It would work, the yeast would eat the sugar no problem.

The only problem you may face is gushing beer as soon as you add the sugar..
I've never done this before so I can't help much more than that :thumb:
 
I did it once with a Coopers Canadian Blond. I can't work out if it was moving to the cellar to early, poor cap quality or not enough priming sugar. I uncapped added more sugar then recapped. I noticed that as I added the sugar it started foaming (as crE said) and thought that it must have been carbonated enough but the secondary fermentation hadn't completed as the yeast is a normal ale yeast it could have been too cold for it.
It did carbonate up a bit more but not as much as I wanted.

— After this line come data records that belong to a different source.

DFT results

HgRhTl₃ (C2/m, #12)
functional: r2SCAN+rVV10
density: 12.85 g/cm³
energy above competing phases: 81 meV/atom
cohesive energy: 2.68 eV/atom
states at Fermi level: 0.43 per eV per atom

potassium tritelluride (Pnma, #62)
functional: r2SCAN+rVV10
density: 4.16 g/cm³
energy above competing phases: -29 meV/atom
cohesive energy: 2.73 eV/atom

C₆Hf₅Ta (C2/m, #12)
functional: r²SCAN
density: 12.98 g/cm³
energy above competing phases: -6 meV/atom
cohesive energy: 8.17 eV/atom
states at Fermi level: 0.15 per eV per atom

Ag₂As₂K (I4/mmm, #139)
functional: r²SCAN
density: 5.99 g/cm³
energy above competing phases: 47 meV/atom
cohesive energy: 2.71 eV/atom
states at Fermi level: 0.25 per eV per atom

Ga3AlN4 (Pm)
functional: r2SCAN+rVV10
density: 5.48 g/cm³
energy above competing phases: 4 meV/atom
cohesive energy: 4.95 eV/atom

AgCdCuS₄Si (I-4, #82)
functional: r²SCAN
density: 4.45 g/cm³
energy above competing phases: 11 meV/atom
cohesive energy: 3.63 eV/atom

Ca₂CuMg₂P₃ (P6₃/mmc, #194)
functional: r2SCAN+rVV10
density: 2.96 g/cm³
energy above competing phases: 15 meV/atom
cohesive energy: 3.93 eV/atom

GaNi₁₄Sn (P4/mmm, #123)
functional: r²SCAN
density: 9.34 g/cm³
energy above competing phases: 42 meV/atom
cohesive energy: 4.51 eV/atom
states at Fermi level: 1.07 per eV per atom

Mo₄Nb₅Ti₂ (I4/mmm, #139)
functional: r²SCAN
density: 8.52 g/cm³
energy above competing phases: 40 meV/atom
cohesive energy: 5.89 eV/atom
states at Fermi level: 1.24 per eV per atom

S₃SbTe (P2₁/m, #11)
functional: r2SCAN+rVV10
density: 4.29 g/cm³
energy above competing phases: 157 meV/atom
cohesive energy: 2.91 eV/atom
states at Fermi level: 0.35 per eV per atom

MgSi₂₃ (Pm-3n, #223)
functional: r²SCAN
density: 2.10 g/cm³
energy above competing phases: 128 meV/atom
cohesive energy: 4.43 eV/atom
states at Fermi level: 0.06 per eV per atom

face-centered cubic palladium
functional: GGA-PBEsol
density: 12.15 g/cm³
energy above competing phases: 0 meV/atom
states at Fermi level: 2.43 per eV per atom
experiment: density 12.03 g/cm³ (293 K)

Ge₂MnPt₇ (I4/mmm, #139)
functional: r²SCAN
density: 16.29 g/cm³
energy above competing phases: 3 meV/atom
cohesive energy: 5.53 eV/atom
states at Fermi level: 0.41 per eV per atom

GeHoRh (Pnma, #62)
functional: r²SCAN
density: 10.26 g/cm³
energy above competing phases: -31 meV/atom
states at Fermi level: 0.39 per eV per atom

Ga₁₁S₁₆ (P-4m2, #115)
functional: r²SCAN
density: 4.09 g/cm³
energy above competing phases: 127 meV/atom
cohesive energy: 3.57 eV/atom
states at Fermi level: 0.12 per eV per atom

herzenbergite (tin(II) sulfide)
functional: r2SCAN+rVV10
density: 5.08 g/cm³
energy above competing phases: -91 meV/atom
cohesive energy: 3.77 eV/atom
experiment: density 5.22 g/cm³ (orthorhombic, 298 K), cohesive energy 682 kJ/mol (heats of formation)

First-principles data

Crystal	Symmetry	Case	Theory	Remark	Result	lab value
GST124 (GeSb2Te4)	-	sheet, +2% uniaxial strain along the shortest lattice vector, other dimensions fixed	HSE06@PBE	-	theoretical minimum vertical band gap 0.718 eV	-
SnSb2O6	C2/c	-	PBEsol	doubtful: two programs disagree under PBEsol	reflectance R at λ = 589 nm 19.24 %; optical constant n at 589 nm 2.155; extinction coefficient at 589 nm 0.849	-
VZrPt2S8	P3m1	at 1.5 GPa	MVS	-	magnetic moment 0.09 μB per atom	-
InSbSe2Te	P3m1	-	rev-vdW-DF2	-	E_form -0.34 eV/atom	-
BiCa2NaO5	Immm	-	TASK	doubtful	harmonic mean of the directional hole effective masses 2.254 m_0	-
Mg5Hg3S7Se	P3m1	-	PBEsol	-	effective mass of electrons 0.14 m_0	-
Au2BeF4	I-42m	-	r²SCAN	-	unit cell dimension a 6.060 Å; theoretical density 7.891 g/cm³; average nearest-neighbour interatomic distance 1.809 Å	-
HfTiN2	R-3m	at p = 6 GPa	r²SCAN	-	near-Fermi-level density of states (DOS, window half-width ≈ 0.2 eV) 0.378 states/eV per atom; mean Fermi velocity ⟨vF⟩ 6.653 10⁵ m/s	-
TaNb3Ni8	P3m1	+1% biaxial strain in the (10-10) plane, other dimensions held	r²SCAN	-	near-Fermi-level density of states (DOS, window half-width ≈ 0.4 eV) 1.304 states/eV per atom; energy difference ΔE with respect to the unstrained lattice 3.765 meV/atom; mean in-plane normal stress in the tension-positive convention 4.984 GPa	-
hafnium germanate (HfGeO4)	Cmmm	-1.2% isotropic strain within the (100) plane	HSE06	-	theoretical minimum vertical band gap 3.474 eV; median optical transition energy 12.13 eV; energy difference ΔE with respect to the unstrained lattice 5.735 meV/atom; mean in-plane normal stress in the tension-positive convention -7.002 GPa	-
CuTl2Cl2Br2	I4/mmm	-1% isotropic strain within the (110) plane	r²SCAN	-	volume 27.0 A^3/atom	-
Ru2TaMg	Fm-3m	-	PBEsol	-	E_form -0.29 eV/atom	-
Cu5PS4Cl2	Amm2	-	PBEsol	-	theoretical density 4.571 g/cm³; average nearest-neighbour interatomic distance 2.194 Å; unit cell dimension a 6.801 Å; b-axis lattice constant 10.36 Å; lattice constant c 5.648 Å; first-shell ⟨d⟩ at the Cu site 2.309 Å	-
CdVBr4	C2/m	↑↑ spin arrangement	rVV10	-	volume 27.6 A^3/atom	-
HgAu2SiSSe3	Cm	-	PBEsol	-	theoretical density 7.838 g/cm³; average nearest-neighbour interatomic distance 2.333 Å; unit cell dimension a 8.582 Å; b-axis lattice constant 8.071 Å; lattice constant c 6.884 Å; lattice parameter β (conventional cell) 127.6 deg	-
8H-silicon carbide	P63mc	shear strain of +5.4% between the [11-20] and [1-100] directions	LDA	-	median optical transition energy 7.246 eV	-
α-bismuth oxide	-	+3% isotropic strain within the (001) plane	SevenNet-l3i5 (machine-learned potential)	-	volume 17.9 A^3/atom	unstrained Bi2O3 (P21/c): volume = 16.51 Å³/atom (diffraction)
Sn2NbS6	R-3	-	HSE06+D3(BJ)	-	theoretical E_gap 0.00 eV	-
TaTiLaO6	P-31c	-	HSE06	-	theoretical E_gap 5.26 eV	-
BiMgRbCl6	P312	at p = 3 GPa	HSE06	-	threshold energy for strong absorption (10 per micrometer) 5.130 eV; reflectance R at λ = 589 nm 8.902 %; optical constant n at 589 nm 1.851; extinction coefficient at 589 nm 0.000; optical constant n at 193 nm 2.483; extinction coefficient at 193 nm 0.650	-
C4H5BrIN3	P-1	-	TASK	doubtful	effective mass of electrons 8.50 m_0	-
AlInB2P4	I-42m	-	PBEsol	-	E_form -0.09 eV/atom	-
Cd5HgS2Te4	P3m1	-	HSE06	-	theoretical E_gap 0.81 eV	-
CaTa3N	Cmcm	-	PBEsol	without LO-TO splitting	maximum zone-center phonon frequency (no LO-TO splitting) 722 1/cm	-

Computed values

r2SCAN+rVV10 gives a free-standing brookite TiO2(100) slab with 5 cation layers (indexed on a 9.2 × 5.4 × 5.1 Å cell, bare) (remark: not checked against measurements) a surface stress along the 5.12 Å cell edge (tensile positive) of -3.74 N/m, a surface stress in the in-plane direction orthogonal to the 5.12 Å edge of the surface cell (positive values tensile) of -1.20 N/m and a surface shear stress magnitude along the 5.12 Å cell vector of 0.00 N/m.
r2SCAN+rVV10 predicts that a substrate-free HfO2 film 6 cation layers thick, cut parallel to the (001) plane of the tetragonal P42/nmc crystal (indexed on a 3.6 × 3.6 × 5.2 Å cell, at +1.5% biaxial strain, bare) (remark: not checked against measurements; it may have no barrier to the lower form; only metastable) has a surface stress along the 5.12 Å cell edge (tensile positive) of -2.79 N/m, a surface stress in the in-plane direction orthogonal to the 5.12 Å edge of the surface cell (positive values tensile) of -2.77 N/m and a surface shear stress magnitude along the 5.12 Å cell vector of 3.02 N/m.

DFT results

## TiTa₂NbC₄ [Cm], (010) biaxial strain, ε = +1.5%
PBE results
near-Fermi-level density of states (DOS, window half-width ≈ 0.2 eV): 0.321 states/eV per atom
E_strain: 9.786 meV/atom
average in-plane normal stress (+ tensile, − compressive): 9.236 GPa

## Bi₂ScSbSe₂Te₄, two-dimensional crystal
PBE results
remark: doubtful
VBM depth below vacuum: 5.45 eV

## Sc₂InBN₄ [R3̄m]
PET-OMAD-S (machine-learned potential) results
volume per atom: 10.1 Å^3/atom

## InGaN₂ [P6₃mc], pressure: 8 GPa
PBE results
remark: doubtful: the gap is so narrow that the bands may be inverted
harmonic average of the effective mass of holes over crystal directions: 0.721 m_0

## beta-Si₃N₄ [P6₃/m], (0001) biaxial strain, ε = +0.8%
PET-OMAD-S (machine-learned potential) results
E_strain: 2.196 meV/atom
average in-plane normal stress (+ tensile, − compressive): 4.162 GPa

## Pt₂SiO₄ [Fd3̄m]
WC results
theoretical band gap Eg: 0.00 eV

## B1 RbF
r2SCAN results
direction-averaged optical dielectric constant: 2.038
long-wavelength index of refraction (isotropic average): 1.427
linear birefringence (e-ray index minus o-ray index): 0.000
measured: electronic permittivity 1.9 (table mostly at 300 K), refractive index 1.394 (at 750 nm)

## Rb₂PbO₃ [Cmcm], -0.8% [100] uniaxial strain
PBEsol results
lattice parameter a: 10.70 Å
lattice parameter b: 7.496 Å
unit-cell parameter c: 6.027 Å
mass per unit volume: 5.858 g/cm3
mean nearest-neighbour distance: 2.318 Å
smallest first-neighbour distance of lead: 2.031 Å
measured: unstrained Rb2PbO3 (Pnma): density 5.84 g/cm³ (single crystal, X-ray density, X-ray diffraction)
PBEsol gives H atoms randomly occupying interstitial sites in W in Im$\bar{3}$m, No. 229 (defect-to-lattice-site ratio 6.0:100) a typical H–H NN distance of 3.72 Å, a typical distance d(H–W) to the closest W atom of 1.83 Å and a typical W–W NN distance of 2.70 Å.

Compound & Case & Theory & Remark & ¹⁷O NMR quadrupolar coupling parameter C_Q [MHz] \\
\hline
low-density amorphous structure of InGaZnO$_{4}$ at 5.24 grams per cubic centimetre & O atom (bonded to 1 In, 2 Ga and 1 Zn at 1.93 to 2.27 Å), defect-free, quenched sample 3 & LAK on r²SCAN geometries & such values missed their lab check; a learned potential made the glass & 1.03 \\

DFT results

r2SCAN run on amorphous In-Ga-Zn-O (In:Ga:Zn = 3:1:2), In atom (neighbours O at 2.04, 2.09, 2.11, 2.15 and 2.32 Å; nearest metal Zn at 3.16 Å; 5.11 Å from the defect) at an O vacancy (charge +1; the missing O was bonded to 3 In and 1 Zn; nearest metals Zn at 1.7 Å, In at 2.1 Å, In at 2.4 Å, In at 2.7 Å and In at 3.4 Å) (remark: not checked against measurements; a learned potential made the glass; it may ionize in a larger cell; this method's Ga and In couplings were 30 to 70% too small in two measured radicals; the isotropic part lacks core polarization; this form is never the stable one in HSE06) finished: isotropic ¹¹⁵In hyperfine coupling = 109 MHz, principal ¹¹⁵In hyperfine value (smallest in size) = 108 MHz, principal ¹¹⁵In hyperfine value (middle in size) = 108 MHz, principal ¹¹⁵In hyperfine value (largest in size) = 111 MHz
HSE06 on r²SCAN geometries run on InGaZnO4 with an amorphous structure, Zn atom (bonded to 3 O; to 4 O without the defect; 3.80 Å from the defect) at an O vacancy holding two H (charge 0; as two H on metals; the missing O was bonded to 1 In, 1 Ga and 1 Zn; nearest metals Ga at 1.9 Å, Zn at 2.3 Å, In at 2.5 Å, Ga at 2.8 Å and Ga at 3.1 Å) (remark: such values missed their lab check; a learned potential made the glass; includes a lasting rearrangement of the glass) finished: quadrupole coupling C_Q of ⁶⁷Zn = 56.3 MHz
r²SCAN+rVV10 run on isolated slab with 3 metal-atom layers built from bulk ferroelectric Pca21 HfO2 in the (110) orientation, polar axis c, bare (remark: not checked against measurements; it may have no barrier to the lower form; only metastable) finished: spacing between cation layers 1 and 2 (counted from the surface, mean of both faces) = 1.691 Å
ωB97M-V/SMD//B3LYP-D4 run on the first intermediate in the aqueous cleavage of the Si-Ge bond of Si(GeH3)F2-GeH3 (a cluster model of SiGe) by HF2⁻, 3 further explicit waters, etchant at 1 mol/L, associative path; at this point: adduct finished: Si-Ge Wiberg bond order (bond to the leaving group) = 0.90, intrinsic atomic orbital charge on the central Si = 1.29 e, intrinsic atomic orbital charge on the leaving Ge = 0.13 e
HSE06 run on anatase TiO2 [I41/amd], Ce on Ti's site (remark: a charge may not be stable; the carriers may be the host's own; not checked against measurements) finished: highest stable charge = 4 e
PBEsol on rescaled r²SCAN geometries (VASP) run on SiC [P63mc], one Pb atom in place of Si at a (4,4) stacking fault (quadruple Shockley type) on the (0001) plane, 4H polytype, Zhdanov numbers counted towards the Si face, charge 0, relative to its hexagonal site in the bulk (remark: not checked against measurements) finished: site energy (0.9 Å from the fault's middle towards the anion face, in hexagonal stacking) = -0.008 eV, site energy (1.6 Å from the fault's middle towards the cation face, in cubic stacking) = 0.081 eV
r²SCAN+rVV10 run on (101) facet of SiO2 (α-cristobalite) terminated by NH2 at an areal density of 4.9 nm⁻², band of the antisymmetric Si-C stretch of CH3 bonded to Si (mixed with the rock of CH3 bonded to Si; symmetric Si-N stretch of NH bonded to two Si; the higher in wavenumber of 2 such; one mode per cell) at the reacting site after the step N-H* + SiMe3(NMe2) → N-SiMe3* + HNMe2, 1.6 nm² cell (remark: such values missed their lab check in r2SCAN+rVV10; one of several forms of this termination; the product may have lower forms) finished: harmonic wavenumber = 723 cm-1
PBE0-D3(BJ)/SMD//B3LYP-D4 run on reaction of the HF2⁻ anion with In(OH)2(H2O)–OIn(OH)2(H2O) (model compound for In2O3) that cleaves the In–O linkage in water, 3 further explicit waters, etchant at 1 mol/L, a path on which the metal first binds the new group (remark: this method missed its lab check; includes the metal's uptake of water; the metal may hold too few waters; forms with a further bridge, which can be much lower, were left out) finished: Gibbs energy of the reactant complex relative to the separated reactants (25 °C) = -26.5 kJ/mol, Gibbs energy of the first transition state relative to the separated reactants (In-F forms, 25 °C) = -18.9 kJ/mol, Gibbs energy of the first intermediate relative to the separated reactants (with the bond whole and a new group other than water on the metal, 25 °C) = -52.5 kJ/mol, Gibbs energy of the second transition state relative to the separated reactants (In-F forms, 25 °C) = -32.3 kJ/mol, Gibbs energy of the second intermediate relative to the separated reactants (with the bond whole and a new group other than water on the metal, 25 °C) = -66.1 kJ/mol, Gibbs energy of the third transition state relative to the separated reactants (In-O breaks, 25 °C) = -37.4 kJ/mol
CCSD(T)//ωB97X-D3(BJ) run on gas-phase dissociative electron attachment e⁻ + SiMe2Cl2 → SiMe2Cl⁻ + Cl (remark: not checked against measurements) finished: thermochemical threshold energy at 0 K = 3.37 eV
HSE06 run on θ-Al2O3 [C2/m], vacancy of Al, in its lowest form at each charge (remark: not checked against measurements) finished: relaxation volume (charge -1, Fermi level at the valence band top) = -2.5 Å³, relaxation volume (charge -1, Fermi level at the conduction band bottom) = -9.7 Å³
rev-vdW-DF2 on r²SCAN+rVV10 geometries run on hydrogenated amorphous carbon (a-C:H) with 36% H (modelled as C96H54), one CH4 molecule, at one cell's bottleneck, centred 1.8 Å from the nearest atom of the undisturbed glass, closest contact H to H 1.66 Å (remark: not checked against measurements; the glass is a bond-switching model; a lower path may be missing) finished: barrier to permeation (highest point of the easiest path through the glass, relative to the free gas) = 2.00 eV, barrier to diffusion (highest point of the easiest path through the glass, relative to the lowest site) = 2.27 eV
ωB97X-D3(BJ) run on activated complex of the gas-phase reaction in which Si2H6 silylates TiCl4 to yield Ti(SiH3)Cl3 and SiH3Cl, singlet path finished: Ti-Cl distance (breaking bond) = 2.44 Å, Ti-Cl Mayer bond order (breaking bond) = 0.61, Si-Si distance (breaking bond) = 2.63 Å, Si-Si Mayer bond order (breaking bond) = 0.43, Ti-Si distance (forming bond) = 2.56 Å, Ti-Si Mayer bond order (forming bond) = 0.72
r²SCAN + Boltzmann transport with a constant relaxation time run on ReSi [P213], r2SCAN structure (remark: this method missed its lab check on Hall coefficients for a constant mean free path; the mean Hall coefficient's sign depends on the scattering that is assumed) finished: ordinary weak-field Hall coefficient at 295 K (negative if electron-like) = -0.336 ×10⁻¹⁰ m³/C
r²SCAN+rVV10 run on Pca2₁ ZrO2 with 6.25% Si on the cation sites, (111) film at -1% biaxial strain, one quasi-random Zr30Si2O64 cell, uniform polarization reversal with the polar and spacer layers swapping roles finished: volume per cation site (at the transition state) = 33.64 Å³, calculated band gap (at the transition state) = 4.61 eV
transition-state theory on optB88-vdW//r²SCAN+rVV10 run on clean copper (111) surface, tetrakis(dimethylamido)hafnium adsorbed on a full inhibitor layer of ethanethiol (bound by EtSH → C2H5S* + ½ H2; 6.1 per nm²), 1.48 nm² cell, gas at 10 Pa (remark: not checked against measurements; with estimated vibrations) finished: log10 of the equilibrium fractional coverage by the intact molecule, ignoring reactions (250 °C) = -9.4
HSE06 run on As2Se3 [C2/m], substitutional hydrogen impurity at the selenium site (HSe), on the 4i site with 3 As neighbours at a mean 2.64 Å finished: distance from the H atom to its nearest neighbour, As (charge +1) = 1.55 Å, displacement of the H atom from the lattice site (charge +1) = 1.01 Å, distance from the H atom to its nearest neighbour, As (charge -1) = 1.54 Å, displacement of the H atom from the lattice site (charge -1) = 1.09 Å
ωB97M-V//ωB97X-D3(BJ) run on the gas-phase dissociative ionization e⁻ + TiCl3(NH2) → TiCl3 + NH2⁺ + 2 e⁻ (remark: not checked against measurements; unsure, as CCSD(T) disagrees) finished: thermochemical threshold energy at 0 K = 14.31 eV
PBEsol ΔSCF on HSE06 geometries run on amorphous Al2O3 on amorphous InGaZnO4, In atom (bonded to 6 O at 2.08 to 2.42 Å; 3.3 Å from the defect's centre; 4.4 Å into the amorphous InGaZnO4 from the interface) at a Ga vacancy with added 2 H (charge -1; 2.0 Å into the amorphous InGaZnO4 from the interface) in a stack (remark: atoms' shifts narrowly missed their lab check; one small model of the interface; includes a wider rearrangement of the stack; a lower structure may be missing) finished: core-level In 3d binding-energy shift (relative to the mean line inside the amorphous InGaZnO4 without the defect) = -0.13 eV, initial-state part of the In 3d shift (relative to the mean line inside the amorphous InGaZnO4 without the defect) = -0.13 eV, final-state (screening) part of the In 3d shift (relative to the mean line inside the amorphous InGaZnO4 without the defect) = 0.00 eV
r²SCAN+rVV10 run on Na single atom on pristine 1H-phase MoSe2 monolayer, free-standing, at the transition state for passing through finished: distance from the sheet's mid-plane = 0.25 Å, Bader charge of Na = 0.77 e, Hirshfeld moment of Na = 0.01 μB, net spin moment = 1 μB, shortest Na-Mo distance = 2.39 Å, shortest Na-Se distance = 2.45 Å
PBEsol run on wurtzite AlN alloyed with Sc at 12.5% of the cation sites, stress-free, one quasi-random Al42Sc6N48 cell, single domain finished: elastic constant C11 = 340 GPa, elastic constant C12 = 141 GPa, elastic constant C13 = 120 GPa, elastic constant C33 = 282 GPa, elastic constant C44 = 103 GPa
r²SCAN+rVV10 run on layered hexagonal (held flat) Al0.75Sc0.25N with Y on 16.7% of the cation sites, clamped to the wurtzite phase's (0001) plane at +1% biaxial strain, one quasi-random Al28Sc12Y8N48 cell finished: mean Bader charge of Al = 2.50 e, mean Bader charge of Y = 1.94 e, mean Bader charge of Sc = 1.86 e, mean Bader charge of N = -2.25 e
transition-state theory on ωB97M-V//PBE0-D3(BJ) run on gas-phase reaction HfCl3(NHtBu) → HfCl3(NH2) + Me2C=CH2 (remark: not checked against measurements) finished: log10 of the high-pressure rate constant in s⁻¹ (200 °C) = -15.6, log10 of the high-pressure rate constant in s⁻¹ (300 °C) = -10.3, log10 of the high-pressure rate constant in s⁻¹ (400 °C) = -6.6
HSE06 on r²SCAN geometries run on amorphous In-Ga-Zn-O (In:Ga:Zn = 5:1:6), O atom (bonded to 2 In and 1 Zn; 3.42 Å from the defect) at interstitial H (charge +1; as a hydroxyl; nearest metals Zn at 2.4 Å, Zn at 2.5 Å, In at 2.5 Å, Zn at 2.5 Å and Ga at 2.6 Å) (remark: such values missed their lab check; a learned potential made the glass) finished: quadrupole coupling C_Q of ¹⁷O = 4.48 MHz
r²SCAN+rVV10 run on β-Si3N4(0001) with 6.0 NH2 and 6.0 NH per nm², after adsorbing 4.0 HF per nm², 1.50 nm² cell finished: number of broken back bonds in the cell = 0.0
HSE06 run on Pd adatom on free-standing monolayer 2H-MoTe2 (remark: not checked against measurements) finished: binding energy of the free neutral atom to the sheet (positive if bound) = 1.94 eV
optB88-vdW//rev-vdW-DF2 run on H-transfer step from adsorbed CH3CH2CH2CH to the Ru(10-15) surface, CH3CH2CH2CH* → CH3CH2CH2C* + H* (remark: the same calculation in rev-vdW-DF2 missed its lab check) finished: activation barrier from the adsorbed reactant = 0.16 eV
r2SCAN run on an O vacancy holding one H in amorphous In-Ga-Zn oxide (In:Ga:Zn = 5:1:3), mean over sites, Fermi level at the conduction band minimum, against ½O2 and ½H2 (remark: a learned potential made the glass; not checked against measurements) finished: formation energy (charge +1) = 2.85 eV
optB88-vdW//rev-vdW-DF2 run on H2O adsorbed on the Co(0001) surface (remark: the same calculation in rev-vdW-DF2 missed its lab check on binding energies) finished: harmonic free energy of adsorption at 10 Pa (200 °C) = 0.60 eV, harmonic free energy of adsorption at 10 Pa (300 °C) = 0.80 eV, harmonic free energy of adsorption at 10 Pa (400 °C) = 1.01 eV
transition-state theory on rev-vdW-DF2//r²SCAN+rVV10 run on pristine TiN(100), reaction C6H6N* + H2O → aniline + OH* at a full inhibitor layer of aniline (bound by aniline → C6H6N* + ½ H2; 4.5 per nm²), 1.78 nm² cell, gas at 10 Pa (remark: r2SCAN+rVV10 missed its lab check on layers' densities and losses) finished: Arrhenius activation energy of the reaction from the adsorbed state (250 °C) = 0.06 eV, log10 of the rate constant of the reaction from the adsorbed state in s⁻¹ (250 °C) = 12.2, log10 of the reverse rate constant in s⁻¹ (250 °C) = 11.0, Arrhenius activation energy of desorption of the gaseous product (250 °C) = 1.47 eV, log10 of the rate constant of desorption of the gaseous product in s⁻¹ (250 °C) = 4.5, log10 of the reaction probability per collision (250 °C) = -1.2
scalar-relativistic Hartree-Fock run on isolated system of one neutral selenium atom and one neutral silver atom, lowest electronic state found, head-on collision, by centre-of-mass energy (remark: not checked against measurements) finished: distance of closest approach (at 1000 eV) = 0.647 Å, distance of closest approach (at 3000 eV) = 0.4637 Å
scalar-relativistic r²SCAN run on isolated system of one neutral silicon atom and one neutral yttrium atom, lowest electronic state found, spin-unrestricted finished: net number of unpaired spins (0.2 Å apart) = 1, net number of unpaired spins (0.25 Å apart) = 1, net number of unpaired spins (0.3 Å apart) = 1, net number of unpaired spins (0.35 Å apart) = 1, net number of unpaired spins (0.4 Å apart) = 1, net number of unpaired spins (0.45 Å apart) = 1
LDA run on perovskite-type SrTiO3/SrHfO3 superlattice with (110) interfaces, 1 and 1 cation planes in turn, stress-free, space group P21, pseudocubic axes a ≤ b (remark: not checked against measurements; omits the quantum motion that keeps real SrTiO3 non-polar) finished: mean polar displacement of Ti along a = 0.000 Å, mean polar displacement of Ti along b = 0.000 Å, mean polar displacement of Ti along c = 0.173 Å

If you haven't done already, before repriming raise the temperature slightly.
 
Yeah I think I would try moving the bottles into the warm first for another week or so then try a bottle and see what carbonation is like. If still no good then you could try adding another drop then?
 
I've re-carbonated bottles before and found it best to do it whilst the beer is cold. Found it gushes more when at room temperature. Works no problem providing you stay clean and dont give the beer a chance to gush, i.e. dont drop the carbonation drops in from height
 
Thanks for the replies. They were sat in the warm for 2 weeks in my kitchen first before moving them outside.
 
I haven't done this but I'm told that the best way to do it is to make a syrup of a known concentration and add a set amount. As it's a liquid you aren't giving any nucleation points for the existing dissolved gas so you don't get such a fobb.
 
I'm no expert but bringing the Pilsner up to around 20 °C for a couple of days may also be beneficial as a diacetyl rest
 
I used honey in some sparkling wine which was not quite fizzy enough in a few bottles, it didn't fizz over like the first time I tried with sugar.. It worked but the sediment is very loose in these bottles.
 
How many bottles have you opened? Sometimes the odd bottle doesn't prime. If you add too much, you may end up with an uncontrollable fizzy bottle that just pours as fizz.